When reaching puberty, I lost many friends because their moms thought I was a “bad influence” and had the mind of an older girl. Now that I have grown up with confidence in my beliefs and in the person I am, I can’t help but wonder: Was I being too much of a woman for traditional families?

I learned to read at age 4. My parents never limited my reading taste. I remember going to my dad’s bookshelf and picking up any book that caught my interest. By the time I reached adolescence, I had read so many things that most girls my age did not know about.

My dad, who has always been my biggest hero, along with my mom, of course, taught me to be whoever I want to be in life.

And my mom taught me that education was the most important thing I could ever get. When girls my age had to do laundry and dishes to go out, all I had to do was to be in the top five of my class.

When my parents got divorced, they told me I had to focus on my education so I would never ever need a man to support me.

To me, that was and still is the best advice a girl could ever get from her parents. And I grew up like that. Growing up with that mentality was never an issue, until I started dating.

A few years ago, I moved out of my dad’s house. I wanted to become “independent.” I started working and going to school full time. I would buy myself most of the things I wanted to buy and go to concerts and on trips with my friends.

A few months later, I met a guy who was raised by a “traditional” family. And by traditional I mean the type of family that expects girls to be dependent on a man.

He did not work and still lived with his parents. Everything was going great until one day he said: “I can’t do this anymore. You are never going to be the girl that needs me to buy her something she wants. You work too much, you study too much.”

And then, in that precise moment, I knew there was something wrong with the way we are raising our daughters and sons.

How much happier would the world be if boys and girls were raised to not link masculinity and money? What if their attitude was not “the boy has to pay,” but rather, “whoever has more should pay?”
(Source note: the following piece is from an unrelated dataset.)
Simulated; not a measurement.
{"formula": "GeSi3", "space_group": "P-4m2", "property": "a dopant's or impurity's charge states, levels and formation energy", "of": {"defect": "C on Si's site", "site": ["Si", "1c", 0.5, 0.5, 0.5]}, "series": ["Guests on Si's site in GeSi3 (P-4m2)", "C on Si's site in different crystals"], "results": {"r²SCAN": {"method": {"name": "r²SCAN supercell at one k-point, searched from several starting structures in PBEsol, corrected for its size, and set against HSE06's band edges, with the energies of the states that are stable or nearly so from a larger supercell of 96 atoms at four k-points", "program": "VASP 6.6.1 for the supercells and the alignment of the band edges, and our DFT code for the host's permittivities, gap in HSE06 and competing phases, with our own scripts for the search, the relaxations and the size correction", "known_error": "As it's run here, against 16 measured levels of s and p elements on a site (12 in Si or Ge), this method was 0.09 eV off on average, or 7% of the gap (34% at worst), where guessing mid-gap is 31% off. That passed our mark. It gave no value for 2 more. For impurities of all sorts it missed our pass mark in Ge, since it lacked over a fifth of the levels and it often mistook the change from one guest to another: 29 levels were 24% of the gap off on average, and mostly too high. The tests of the method as it's run here weren't blind: the calculation, and our rules for which values count, were refined after results on those cases had been seen, though nothing was fitted to them. Formation energies were checked only for 8 interstitial 3d metals in Si, and were 0.43 eV (16%) from measured ones on average, and mostly too low.", "formation_energies": "They are VASP's, all raised by 0.01 eV, which is our DFT code's difference from it on single points at a charge of 0, each with its own elements. That is because VASP's PAW files here are lighter."}, "values": {"host_band_gap_in_HSE06_eV": 0.92, "stable_charges": [0], "transition_levels": [], "formation_energy_with_fermi_level_at_valence_band_top_eV": {"0": 2.21, "-1": 3.7}, "formation_energy_with_fermi_level_in_mid_gap_eV": 2.21, "growth_for_these_energies": {"favours_the_defect": "most", "chemical_potentials_from_elements_at_0_K_eV": {"C": -0.59, "Si": 0.0}, "in_equilibrium_with": ["the phases into which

In her book, “We Should All Be Feminists,” Chimamanda Ngozi Adichie writes, “We teach girls to shrink themselves, to make themselves smaller. We say to girls, ‘You can have ambition but not too much. You should aim to be successful but not too successful, otherwise you will threaten the man. If you are the breadwinner in your relationship with a man, pretend you are not, especially in public, otherwise you will emasculate him.”

So what does feminism really mean?

When the Women’s March on Washington took place Jan. 21, I thought all the women of the country, and the world for that matter, would be happy to see so many women raising their voices on things that matter.

Until I saw several women on social media asking questions like: “What kind of rights do women want now? We do not need more rights,” or “If you really want to be equal to men, then start learning how to change your car’s oil,”or “I love my life, I love being at home all day with my kids while my husband works to provide for us.”

If you are a woman who loves to stay at home all day, good for you! But not all women are the same.

Let’s not limit the rights of other women because you do not need them.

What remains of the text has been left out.